Saturday, March 2, 2013

SpaceX recovers cargo capsule control after glitch

CAPE CANAVERAL, Florida | Fri Mar 1, 2013 7:23pm EST

CAPE CANAVERAL, Florida (Reuters) - A rocket built by Space Exploration Technologies blasted off on Friday on a supply run to the International Space Station, but a thruster problem with the cargo ship will cause it to miss its scheduled Saturday docking, officials said.

The 157-foot (48-meter) tall Falcon 9 rocket and Dragon cargo ship lifted off at 10:10 a.m. EST (1510 GMT) from the company's leased launch pad at Cape Canaveral Air Force Station, just south of NASA's Kennedy Space Center in Florida.

The rocket delivered the Dragon capsule into its intended orbit, but within minutes engineers discovered three of the spacecraft's four rocket thruster pods were not working.

Engineers believe the problem most likely stemmed from a blockage in a pressurization system or a stuck valve, according to Elon Musk, chief executive and chief technical officer of privately owned Space Exploration Technologies, or SpaceX as the company is known.

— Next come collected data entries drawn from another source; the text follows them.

Ge5Si3C6 in Cm; HSE; density of states within about 0.4 eV of the Fermi energy 0.092 states/eV per atom
LaPdPb in P31m, Sn substituting for Pb, 1 in 9; vdW-DF2 (remark: doubtful: it includes the strain energy of another functional's geometry); substitution energy E_sub -0.3 eV
potassium gallium hydride KGaH2 in Cmcm, no. 63, (001) face, thickness t = 18.0 Å; DFT-LDA (remark: doubtful: it includes the strain energy of another functional's geometry); γ_surf 0.7 J m⁻²
(100) CaFe2SiP surface in I4mm, no. 107, thickness t = 7.7 Å; GGA-PBEsol; γ_surf 2.1 J m⁻²
Fe-Ir-Pd compound FeIr2Pd in R-3m, no. 166, (11-20) face, thickness t = 4.0 Å; r²SCAN; work function φ 4.5 eV
Pd-Au-Ag compound Pd9Au2Ag in P4/mmm, no. 123, point defect In_Au, sublattice concentration 1/4; GGA-PBEsol; density of states within about 0.4 eV of the Fermi energy 1.036 states/eV per atom
Y4As3Te in Pmmm, Se substituting for Te, 1 in 4; r²SCAN; density of states within about 0.4 eV of the Fermi energy 0.234 states/eV per atom
(11-20) Ti4SiC2Sb surface in P-6m2, no. 187, thickness t = 7.8 Å; optPBE-vdW; density of states within about 0.2 eV of the Fermi energy 0.537 states/eV per atom
Ag2HPO4 in P3_112, no. 151, point defect Ni_Ag (5-fold site), sublattice concentration 1/6; GGA-PBEsol; substitution energy E_sub 0.9 eV
mercury zinc sulfide Hg3ZnS4, (010) thin film, ≈8-Å-thick layer with the outermost S substituted by Se, indices in the ordered crystal's lattice basis; r²SCAN; theoretical electronic band gap 1.2 eV
Pd2Si in Fm-3m, (111) surface, 13.1 Å film; GGA-PBEsol; γ_surf 1.1 J m⁻²
indium gallium zinc oxide InGaZnO4 in Cm, no. 8; HSE12; optical transition energy (median) 11.53 eV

Engineers were later able to get all four of the rocket thruster pods working. The first order of business then was to raise the capsule's obit to a higher altitude so it would not re-enter Earth's atmosphere within a day or two.

"Orbit raising burn successful. Dragon back on track," Musk posted on Twitter. NASA requires at least three thruster pods to be working before it will clear Dragon to approach the station.

The Dragon capsule, which carries more than 2,300 pounds (1,043 kg) of science equipment, spare parts, food and supplies, had been scheduled to reach the station on Saturday morning. NASA had not yet cleared SpaceX for a docking attempt. The next opportunity is Sunday.

"We have quite a bit of flexibility," NASA space station program manager Mike Suffredini said.

The cargo run is the second of 12 missions for SpaceX under a $1.6 billion NASA contract. Following a successful test flight to the space station in May 2012, SpaceX conducted its first supply run to the orbital outpost in October.

'TWO OPTIONS'

During launch of that mission, one of the Falcon's nine engines shut down early, but the other motors compensated for the power shortfall. The problem was traced to an engine material flaw, SpaceX President Gwynne Shotwell said on Thursday.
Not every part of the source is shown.